Pink-Haired Murder Girl shares my frustrations.

You tell ’em, PHMG.

It’s not until my sixth or seventh failure at ascending without losing all my health — dying puts me back at the start of the most recent screen I entered, and while I can make it to the top okay, the ensuing actual fight with the helicopter just kills me — that I suddenly have an epiphany: this control scheme feels much more suited for a controller. The reason I suck at this triple-jumping is because I can’t seem to aim it right. But an analog stick should be much easier to wrap around that idea than the WASD buttons!

It proves a golden idea. A few minutes and a bit of re-playing later, I zig and zag past that annoying helicopter with nary a care in the world.

Zig-zagging *badass*!

Leaving me free to take down Guppy.

Guppy is, err… weird.

Guppy’s a tough cookie — slug, whatever — but not tough enough. He goes down like a sack of… a sack of slimy purple blob flies, I guess.

Guppy is *weird*.

And with that, I win! One formerly sixth-best hero of the world, down for the count! And for the cleaning services.

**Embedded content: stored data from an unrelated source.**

First-principles data

Q: What does HSE06 hybrid DFT give for $\mathrm{Ni_{Cr}}$ (site 1 of 2) in CaCr$_{2}$HfO$_{6}$ (R3, no. 146) (1 in every 8 substituted) (remark: doubtful)?
A: The calculated largest eigenvalue gap in the neighborhood of the Fermi level is 3.691 eV, the calculated energy gap between occupied and unoccupied states is 0.000 eV, the net magnetic moment of the simulation cell (spin only) is 4 μB and the largest on-site spin moment is 2.818 μB.

Task: estimate the r2SCAN meta-GGA result for $\mathrm{Se_{Te}}$ in CsRbHgTe (F$\bar{4}$3m, no. 216) (1 in every 8 substituted).
Answer: calculated largest eigenvalue gap in the neighborhood of the Fermi level 2.160 eV and calculated energy gap between occupied and unoccupied states 2.160 eV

DFT results

Compound & Space group & Method & Remark & E_form [eV/atom] \\
\hline
Al2InGaP3Sb & Amm2 & DFT (r2SCAN) & - & -0.5 \\
La6CoSn2 & P-62m & optB88-vdW & doubtful: it includes the strain energy of another functional's geometry & -0.5 \\
CsCaI3 & R-3c & PBEsol+D3 & doubtful: it includes the strain energy of another functional's geometry & -2.1 \\
PtCu2Al & C2/m & hybrid DFT (HSE06) & doubtful: it includes the strain energy of another functional's geometry & -0.5 \\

DFT results

Task: estimate the PBEsol result for AlCu2Ni [R-3m].
Answer: formation energy from the elements -0.01 eV/atom

Task: estimate the vdW-DF-cx result for Ti5HfC3N3 [Cm] (remark: doubtful: it includes the strain energy of another functional's geometry).
Answer: formation energy from the elements -1.62 eV/atom

Task: estimate the rVV10 result for Mo2Pt2SeTe7 [Pm].
Answer: formation energy from the elements -0.19 eV/atom

Q: What does AM05 give for Pt3TiSi4 [Pm] (remark: doubtful: it includes the strain energy of another functional's geometry)?
A: The formation energy from the elements is -0.68 eV/atom.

Calculated properties

With AM05, we obtain for the (100) AlAg2 surface (P4/nmm, no. 129) (10.0 Å thick film) a work function of 3.94 eV.

Calculations on the (100) Al2Nb3 surface (P4/mbm, no. 127) (10.4 Å thick film) with HSE06 yield a work function of 4.17 eV.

Calculated properties

orthorhombic Si2CN4 (Aea2, #41)
functional: DFT-PBEsol
average electron effective mass: 1.00 m₀

rhombohedral CdSiN2 (R3m, #160), +1% (0001) biaxial strain, out-of-plane dimension fixed
functional: DFT (LDA)
strain energy per atom: 1.694 meV per atom
direction-averaged in-plane stress σip (positive for tension): 3.304 GPa

tetragonal IrPt2NiGe2 (P-4m2, #115)
functional: DFT-r2SCAN
electronic DOS in a window of about ±0.2 eV centered on the Fermi energy: 0.360 states/eV per atom

LaHfNO2 (I212121)
functional: DFT-PBEsol
formation energy per atom: -2.9 eV/atom

CsFeTe2O6 (P63mc)
functional: PBE+U
length of lattice vector a: 5.790 angstrom
lattice parameter c: 13.23 angstrom

antiperovskite Ca3SnO, [001]–[110] shear strain: +2.25%
functional: DFT-HSE06
calculated lowest direct band-gap energy E_dir: 0.234 eV

cubic TiIr4Al (F-43m, #216), lattice fixed to that of TiCo4Al
functional: DFT-r2SCAN
electronic DOS in a window of about ±0.2 eV centered on the Fermi energy: 0.532 states/eV per atom

L21 TiFe2Sn, biaxial ε∥ = -2.4%, (001) plane
functional: DFT-r2SCAN
density ρ: 8.854 g/cc
mean nearest-neighbor separation: 2.570 angstrom
min. Ti–1NN distance: 2.570 angstrom
longest Ti bond length in the first coordination shell: 2.570 angstrom
(001) out-of-plane strain: 1.732 %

Q: What does OFR2 give for MgGeO<sub>3</sub> (magnesium metagermanate) [P2<sub>1</sub>/m]?
A: The orientationally averaged effective hole mass (harmonic average) is 3.214 mₑ.

Task: estimate the r2SCAN+D3(BJ) result for ZrS3 [P21/m] (-0.75% uniaxial strain along [001]).
Answer: orientationally averaged effective hole mass (harmonic average) 0.709 mₑ, strain energy 0.214 meV per atom and longitudinal stress in uniaxial tension (+) or compression (−) -0.360 GPa
As measured, unstrained ZrS3 (P21/m) has a hole mass of 0.49 m_e (along a, nano-ARPES).

Task: estimate the GGA-PBEsol result for Li<sub>4</sub>Sr<sub>4</sub>As<sub>3</sub>P [Pm] (at 2 GPa).
Answer: orientationally averaged effective hole mass (harmonic average) 0.308 mₑ

Q: What does WC give for Mg<sub>2</sub>PbSe<sub>2</sub>Te [Cmc2<sub>1</sub>] (on the lattice of Mg2CdSe2Te)?
A: The orientationally averaged effective hole mass (harmonic average) is 0.748 mₑ.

Killing Guppy grants me 1100 Nondescript Points, which I’ll be able to use to buy upgrades and weapons in the shop, as well as access to the second boss: The Worms. An appealing description if there ever was one. Also, their backstory makes them out to be star-crossed sinuous lovers more than anything? But then again, I guess Guppy didn’t come off as such a bad guy either, and I killed him all the same.

“Yay, murder!”

Be right back after I’m the number one hero in the world, or whatever.